I think if you're starting a business you do it when you have no risk or as minimum risk as possible and that's either literally when you leave school or university because you've got nothing to lose or when you're coming out the other side when you've de-risked pretty much everything else in your life and then you can feel that you can take some more risks and I was at that stage and my husband has been incredibly supportive and you know, so my big salary at Reckitt Benkiser fizzled out overnight, let's be honest. And it's been a very different journey over the last five years or so. So being a founder is, it's not easy. It's not easy at all. I do not switch off. Going into my fifties, obviously going into menopause as well, I'm very happy to talk about it. You know, so going into fifties with the stress of being a founder, with menopause on top.
It's not the easiest time of life, but it's also quite liberating. so that's the upside. definitely. Definitely. Yeah, it is empowering. It is empowering. I have to be careful that it doesn't define me and that I do switch off or I try to switch off and I have different conversations and it's not just about work or the business.
Sounds like it's very much a thing for you.

# # # # # # #

• **ASSIGNMENT**: According to the text above on being a founder, why is the risk of starting a business low right after leaving school or university?

• **INFORMATION SUPPLIED**:
# # # # # # #

[-2.52, 10.08, 13.17], [-5.04, 12.6, 16.48], [-2.52, 10.08, 16.84], [-5.04, 12.6, 18.92], [-5.04, 10.08, 19.82], [-2.52, 12.6, 19.83], [-2.52, 10.08, 20.76], [-5.06, 12.63, 22.73], [-2.52, 10.08, 23.17], [0.0, 2.52, 6.57], [-7.56, 5.04, 6.89], [0.0, 2.53, 8.95], [5.04, 10.08, 9.85], [-7.57, 7.56, 9.85], [-7.56, 5.04, 10.73], [0.0, 2.52, 12.82], [-7.56, 5.04, 13.17], [0.0, 2.52, 16.48], [-7.56, 5.04, 16.84], [0.0, 2.52, 18.92], [-5.05, 15.13, 19.82], [-7.57, 7.57, 19.82], [-7.57, 5.04, 20.73], [0.01, 2.55, 22.79], [-7.59, 5.03, 23.14], [0.0, 7.57, 6.57], [-7.56, 10.09, 6.89], [0.0, 7.57, 8.95], [-0.01, 5.04, 9.85], [2.51, 7.56, 9.85], [2.52, 5.04, 10.73], [0.0, 7.56, 12.82], [2.52, 5.04, 13.17], [0.0, 7.56, 16.48], [2.52, 5.04, 16.84], [0.0, 7.56, 18.92], [-0.0, 5.04, 19.85], [2.52, 7.56, 19.82], [-7.56, 10.09, 20.73], [-0.02, 7.54, 22.77], [-7.51, 10.07, 23.15], [-5.04, 2.52, 6.57], [2.52, 10.09, 6.89], [-5.04, 2.53, 8.95], [-0.01, 10.08, 9.85], [-2.53, 2.52, 9.85], [2.52, 10.08, 10.73], [0.0, 12.6, 12.82], [2.52, 10.08, 13.17], [0.0, 12.6, 16.48], [2.52, 10.08, 16.84], [0.0, 12.6, 18.92], [-0.0, 10.09, 19.83], [-2.52, 2.53, 19.83], [2.52, 10.09, 20.72], [-5.03, 2.51, 22.73], [2.51, 10.1, 23.13], [-3.81, 1.97, 45.24], [-1.46, 10.25, 45.24], [-2.97, 8.56, 44.63], [-4.25, 12.35, 44.63], [-4.68, 10.11, 44.11], [-1.99, 11.92, 44.11], [-2.15, 8.87, 41.64], [0.54, 10.67, 41.65], [-5.5, 9.84, 41.08], [-1.71, 11.1, 41.08], [-6.32, 3.25, 40.51], [-3.97, 11.53, 40.51], [-3.8, 2.0, 38.06], [-1.45, 10.27, 38.06], [-2.98, 8.58, 37.49], [-4.24, 12.36, 37.49], [-4.67, 10.13, 36.92], [-1.98, 11.93, 36.92], [-2.15, 8.86, 34.47], [0.54, 10.67, 34.47], [-5.5, 9.84, 33.9], [-1.71, 11.1, 33.89], [-6.32, 3.25, 33.32], [-3.97, 11.53, 33.32], [-3.8, 2.0, 30.88], [-1.45, 10.27, 30.88], [-2.98, 8.58, 30.29], [-4.24, 12.37, 30.29], [-4.67, 10.13, 29.72], [-1.98, 11.94, 29.73], [-2.14, 8.88, 27.28], [0.57, 10.72, 27.29], [-5.47, 9.86, 26.65], [-1.71, 11.13, 26.79], [-6.34, 3.28, 26.15], [-3.94, 11.54, 26.14], [-1.29, 7.01, 45.24], [-3.98, 5.21, 45.24], [-5.5, 3.52, 44.63], [-6.77, 7.31, 44.63], [-7.2, 5.07, 44.11], [-4.51, 6.88, 44.11], [-4.67, 3.82, 41.64], [-1.98, 5.63, 41.65], [-8.02, 4.8, 41.08], [-4.24, 6.06, 41.08], [-3.8, 8.3, 40.51], [-6.49, 6.49, 40.51], [-1.28, 7.04, 38.06], [-3.97, 5.23, 38.06], [-5.5, 3.54, 37.49], [-6.76, 7.32, 37.49], [-7.19, 5.09, 36.92], [-4.5, 6.89, 36.92], [-4.67, 3.82, 34.47], [-1.98, 5.63, 34.47], [-8.02, 4.8, 33.9], [-4.24, 6.06, 33.89], [-3.8, 8.3, 33.32], [-6.49, 6.49, 33.32], [-1.28, 7.04, 30.88], [-3.97, 5.23, 30.88], [-5.5, 3.54, 30.3], [-6.76, 7.33, 30.3], [-7.19, 5.09, 29.73], [-4.5, 6.9, 29.72], [-4.64, 3.88, 27.22], [-1.99, 5.68, 27.2], [-8.0, 4.81, 26.82], [-4.23, 6.1, 26.63], [-3.77, 8.33, 26.0], [-6.5, 6.48, 26.11], [-8.85, 4.49, 45.24], [3.58, 7.73, 45.24], [2.07, 6.04, 44.63], [0.79, 9.83, 44.63], [0.36, 7.59, 44.11], [3.05, 9.4, 44.11], [2.89, 6.35, 41.64], [-4.51, 13.19, 41.65], [-0.46, 7.32, 41.08], [3.33, 8.58, 41.08], [-1.28, 0.73, 40.51], [1.07, 9.01, 40.51], [-8.84, 4.52, 38.06], [3.59, 7.75, 38.06], [2.07, 6.06, 37.49], [0.8, 9.84, 37.49], [0.37, 7.61, 36.92], [3.06, 9.41, 36.92], [2.89, 6.34, 34.47], [-4.5, 13.19, 34.47], [-0.46, 7.32, 33.9], [3.33, 8.58, 33.89], [-1.28, 0.73, 33.32], [1.07, 9.01, 33.32], [-8.84, 4.52, 30.88], [3.59, 7.75, 30.88], [2.06, 6.06, 30.3], [0.8, 9.85, 30.3], [0.37, 7.61, 29.73], [3.06, 9.42, 29.73], [2.91, 6.35, 27.23], [-4.5, 13.19, 27.3], [-0.46, 7.35, 26.65], [3.32, 8.59, 26.74], [-1.28, 0.73, 26.16], [1.08, 9.04, 26.12], [-6.33, 9.53, 45.24], [1.06, 2.69, 45.24], [-0.45, 1.0, 44.63], [-1.73, 4.79, 44.63], [-2.16, 2.55, 44.11], [0.53, 4.35, 44.11], [0.37, 1.3, 41.64], [-7.03, 8.15, 41.65], [-2.98, 2.28, 41.08], [0.81, 3.54, 41.08], [1.24, 5.77, 40.51], [-1.45, 3.97, 40.51], [-6.32, 9.56, 38.06], [1.07, 2.71, 38.06], [-0.46, 1.02, 37.49], [-1.72, 4.8, 37.49], [-2.15, 2.57, 36.92], [0.54, 4.37, 36.92], [0.37, 1.3, 34.47], [-7.02, 8.15, 34.47], [-2.98, 2.28, 33.9], [0.81, 3.54, 33.89], [1.24, 5.77, 33.32], [-1.45, 3.97, 33.32], [-6.32, 9.56, 30.88], [1.07, 2.71, 30.88], [-0.45, 1.02, 30.3], [-1.72, 4.8, 30.3], [-2.15, 2.57, 29.73], [0.54, 4.38, 29.73], [0.38, 1.34, 27.28], [-7.02, 8.19, 27.19], [-2.96, 2.3, 26.69], [0.81, 3.56, 26.65], [1.23, 5.8, 26.1], [-1.43, 3.98, 26.07]], "largest_force_eV_per_A": 0.021}, "notes_on_the_results": {"warnings": ["Alone, the slab of PdS₂ has states deep in its gap, as a face that isn't fully reconstructed does. Its bare levels, the dipole and the work may therefore be far from a real surface's, and so may the line-up where the crystals hardly bond.", "The joined cell has next to no gap in r²SCAN, so the offsets depend on how the states there are filled."]}, "run_times": ["structure search with the learned potential PET-MAD and D3 (224 atoms): 333 s on 16 vCPUs (AMD EPYC).", "r²SCAN+rVV10 potentials and edges of a bulk crystal in our DFT code, 2 runs (8 to 12 atoms): 5 to 6 s each on 16 vCPUs (AMD EPYC).", "HSE06 band edges of a bulk crystal in our DFT code, 2 runs (8 to 12 atoms): 8 s each on 16 vCPUs (AMD EPYC).", "r²SCAN+rVV10 relaxation of a slab in our DFT code, 3 runs (80 to 224 atoms): 131 to 1,483 s each on 16 vCPUs (Intel Xeon).", "r²SCAN+rVV10 single point of a slab in our DFT code, 3 runs (80 to 224 atoms): 30 to 516 s each on 16 vCPUs (AMD EPYC, Intel Xeon)."]}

# # # # # # #

• **EXERCISE OUTPUT**: You have nothing to lose at that point.